As I stood and made my way toward the main path, I could see the incandescent glow of a host of candles, moving from every direction, converging on the main pathway in procession. The sounds of Earth flowed all around us, each wrapped in thought, each hugging the halo of energy tightly around us; solitary, and yet somehow part of something greater than us all. Faces were indistinct in the soft luminescence. We were shades, shadows, spirits, some robed and hooded, many more like me, wearing whatever we’d had on when we were called. My impromptu companion kept his hand firmly beneath my elbow to steady me as we moved in time with the others. Softly he whispered, "do you feel Him? The Horned One is here." I nodded mutely, for I had felt it. Here so very near the Eternal Womb, Cerridwyn’s Cauldron, the Holy Grail, Cernunnos Himself was leading us to the place of ritual.

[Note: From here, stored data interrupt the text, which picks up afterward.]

Q: What does ML-HSE06 + spin-orbit coupling give for Zn0.375Mg0.625Se0.625Te0.375/Hg0.25Zn0.375Mg0.375S0.0625Se0.9375, pseudomorphic on InP(001) (remark: this method failed a lab check)?
A: The hole barrier from the first layer into the second is 0.32 eV.

Task: estimate the ML-HSE06 + spin-orbit coupling result for Hg0.125Cd0.875S0.125Te0.875/HgxMg1−xTe (x = 0.5), pseudomorphic on CdTe(001) (remark: this method failed a lab check).
Answer: hole barrier from the first layer into the second 0.09 eV

Q: What does ML-HSE06 + spin-orbit coupling give for GaAs/Si1−xGex (x = 0.25), pseudomorphic on Ge(110) (remark: this method failed a lab check)?
A: The hole barrier from the first layer into the second is -0.08 eV.

Task: estimate the ML-HSE06 + spin-orbit coupling result for InxGa1−xP (x = 0.75)/Al0.125Ga0.875As0.8125Sb0.1875, pseudomorphic on GaAs(001) (remark: this method failed a lab check).
Answer: hole barrier from the first layer into the second -0.61 eV

Q: What does ML-HSE06 + spin-orbit coupling give for CdxMg1−xTe (x = 0.5625)/HgxCd1−xTe (x = 0.625), pseudomorphic on CdTe(001) (remark: this method failed a lab check)?
A: The hole barrier from the first layer into the second is -0.58 eV.

Q: What does ML-HSE06 + spin-orbit coupling give for Ge1−xSnx (x = 0.125)/AlxGa1−xAs (x = 0.0625), pseudomorphic on Ge(001) (remark: this method failed a lab check)?
A: The hole barrier from the first layer into the second is 0.84 eV.

Task: estimate the ML-HSE06 + spin-orbit coupling result for Al0.3125Ga0.6875As0.5P0.5/In0.25Al0.75As on GaAs(001) (remark: this method failed a lab check).
Answer: hole barrier from the first layer into the second -0.01 eV

Q: What does ML-HSE06 + spin-orbit coupling give for In0.5625Ga0.4375As0.25P0.75/AlAs1−xPx (x = 0.3125), pseudomorphic on InP(001) (remark: this method failed a lab check)?
A: The hole barrier from the first layer into the second is 0.22 eV.

Task: estimate the ML-HSE06 + spin-orbit coupling result for In0.0625Ga0.9375As/Al0.75Ga0.25P0.6875Sb0.3125 on Cd0.625Mg0.375S(110) (remark: this method failed a lab check).
Answer: hole barrier from the first layer into the second 0.16 eV

Task: estimate the ML-HSE06 + spin-orbit coupling result for In0.0625Al0.5Ga0.4375As/GaAs1−xSbx (x = 0.9375), pseudomorphic on InP(001) (remark: this method failed a lab check).
Answer: hole barrier from the first layer into the second -0.94 eV

Task: estimate the ML-HSE06 + spin-orbit coupling result for GaSb/AlAs1−xSbx (x = 0.8125), pseudomorphic on CdSe(001) (remark: this method failed a lab check).
Answer: hole barrier from the first layer into the second 0.55 eV

Q: What does ML-HSE06 + spin-orbit coupling give for In0.6875Al0.3125As0.75P0.25/CdxMg1−xS (x = 0.3125), pseudomorphic on GaAs(001) (remark: this method failed a lab check)?
A: The hole barrier from the first layer into the second is 2.05 eV.

Task: estimate the ML-HSE06 + spin-orbit coupling result for MgSe/Al0.1875Ga0.8125As0.8125Sb0.1875, pseudomorphic on GaAs0.375Sb0.625(001) (remark: this method failed a lab check).
Answer: hole barrier from the first layer into the second -2.06 eV

Task: estimate the ML-HSE06 + spin-orbit coupling result for Si/Si on Ge0.9Sn0.1(001) (remark: this method failed a lab check).
Answer: hole barrier from the first layer into the second 0.00 eV

Task: estimate the ML-HSE06 + spin-orbit coupling result for In0.75Al0.25As0.9375Sb0.0625/InxAl1−xSb (x = 0.625), pseudomorphic on InP0.75Sb0.25(001) (remark: this method failed a lab check).
Answer: hole barrier from the first layer into the second -0.75 eV

Q: What does ML-HSE06 + spin-orbit coupling give for GaAs1−xSbx (x = 0.3125)/GaAs1−xSbx (x = 0.9375), pseudomorphic on InP(001) (remark: this method failed a lab check)?
A: The hole barrier from the first layer into the second is -0.44 eV.

Q: What does ML-HSE06 + spin-orbit coupling give for In0.25Al0.1875Ga0.5625As/Al0.875Ga0.125As0.9375P0.0625, pseudomorphic on AlP0.875Sb0.125(110) (remark: this method failed a lab check)?
A: The hole barrier from the first layer into the second is 0.58 eV.

Q: What does ML-HSE06 + spin-orbit coupling give for In0.375Ga0.625As/In0.875Ga0.125P on InP(110) (remark: this method failed a lab check)?
A: The hole barrier from the first layer into the second is 0.46 eV.

Task: estimate the ML-HSE06 + spin-orbit coupling result for Al0.875Ga0.125As0.6875P0.3125/InxGa1−xP (x = 0.125), pseudomorphic on Sn(110) (remark: this method failed a lab check).
Answer: hole barrier from the first layer into the second -0.25 eV

Task: estimate the ML-HSE06 + spin-orbit coupling result for In0.3125Ga0.6875As0.375Sb0.625/InAs0.875Sb0.125 on Al0.875Ga0.125Sb(001) (remark: this method failed a lab check).
Answer: hole barrier from the first layer into the second 0.33 eV

Task: estimate the ML-HSE06 + spin-orbit coupling result for Al0.0625Ga0.9375As0.5625Sb0.4375/InP, pseudomorphic on InP(001) (remark: this method failed a lab check).
Answer: hole barrier from the first layer into the second 0.77 eV

Task: estimate the ML-HSE06 + spin-orbit coupling result for InxAl1−xP (x = 0.625)/Si1−xGex (x = 0.15625), pseudomorphic on Si0.5Ge0.5(001) (remark: this method failed a lab check).
Answer: hole barrier from the first layer into the second -0.36 eV

Q: What does ML-HSE06 + spin-orbit coupling give for InAs/InxAl1−xAs (x = 0.5), pseudomorphic on InAs(110) (remark: this method failed a lab check)?
A: The hole barrier from the first layer into the second is 0.13 eV.

Q: What does ML-HSE06 + spin-orbit coupling give for In0.0625Al0.6875Ga0.25N/In0.1875Al0.4375Ga0.375N, pseudomorphic on GaN(0001) (remark: this method failed a lab check)?
A: The hole barrier from the first layer into the second is -0.31 eV.

Q: What does ML-HSE06 + spin-orbit coupling give for In0.9375Ga0.0625As0.4375P0.5625/Hg0.625Cd0.375S0.25Se0.75 on GaSb(001) (remark: this method failed a lab check)?
A: The hole barrier from the first layer into the second is 0.25 eV.

Q: What does ML-HSE06 + spin-orbit coupling give for GaAs1−xPx (x = 0.625)/In0.125Al0.0625Ga0.8125As0.375P0.625, pseudomorphic on GaP0.9375Sb0.0625(001) (remark: this method failed a lab check)?
A: The hole barrier from the first layer into the second is -0.04 eV.

Task: estimate the ML-HSE06 + spin-orbit coupling result for InAs0.375P0.625/In0.875Ga0.125As0.875Sb0.125 on InAs(110) (remark: this method failed a lab check).
Answer: hole barrier from the first layer into the second -0.31 eV

Q: What does ML-HSE06 + spin-orbit coupling give for Ag/In0.1875Al0.8125As0.875P0.125 on GaAs(110) (remark: this method failed a lab check)?
A: The hole barrier from the first layer into the second is 0.23 eV.

Task: estimate the ML-HSE06 + spin-orbit coupling result for HgxMg1−xSe (x = 0.6875)/ZnSe1−xTex (x = 0.6875), pseudomorphic on ZnTe(110) (remark: this method failed a lab check).
Answer: hole barrier from the first layer into the second -0.41 eV

Q: What does ML-HSE06 + spin-orbit coupling give for In0.125Al0.6875Ga0.1875As0.875P0.125/GaAs, pseudomorphic on InP(001) (remark: this method failed a lab check)?
A: The hole barrier from the first layer into the second is -0.45 eV.

Q: What does ML-HSE06 + spin-orbit coupling give for Ge/InxGa1−xAs (x = 0.1875), pseudomorphic on GaAs(001) (remark: this method failed a lab check)?
A: The hole barrier from the first layer into the second is 0.47 eV.

Task: estimate the ML-HSE06 + spin-orbit coupling result for Al0.5Ga0.5As/GaAs0.875P0.125 on GaAs(001) (remark: this method failed a lab check).
Answer: hole barrier from the first layer into the second -0.25 eV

Though the night was cool, I felt a rush of warmth as the ground beneath my feet seemed to radiate with a tangible primal force. We were surely and physically in a place that is no place, in a time where there is no time. As the Vesica Pisces Symbol represents, we stood in a place where the material meets the spiritual, truly between the worlds.

We reached the Vesica Pisces Pool, and stood at the top as others fanned out below perhaps a hundred and fifty people forming a circle within a circle. When all had found their place, the Guardian leading the Rite called for those to be healed to step forward and sit on the ground, and healers to step back one pace and stand. "We know who you are, healers, we saw you come in," she called into the candlelit night. I began to move forward on impulse, ready to take my place among those who sought healing. Then, unexpectedly, a voice which was not a voice, urged me back a pace with an almost physical nudge. In that one stunning instant I realized that only by offering healing to others could I find healing for myself, something I had never before felt in my Draconian nature.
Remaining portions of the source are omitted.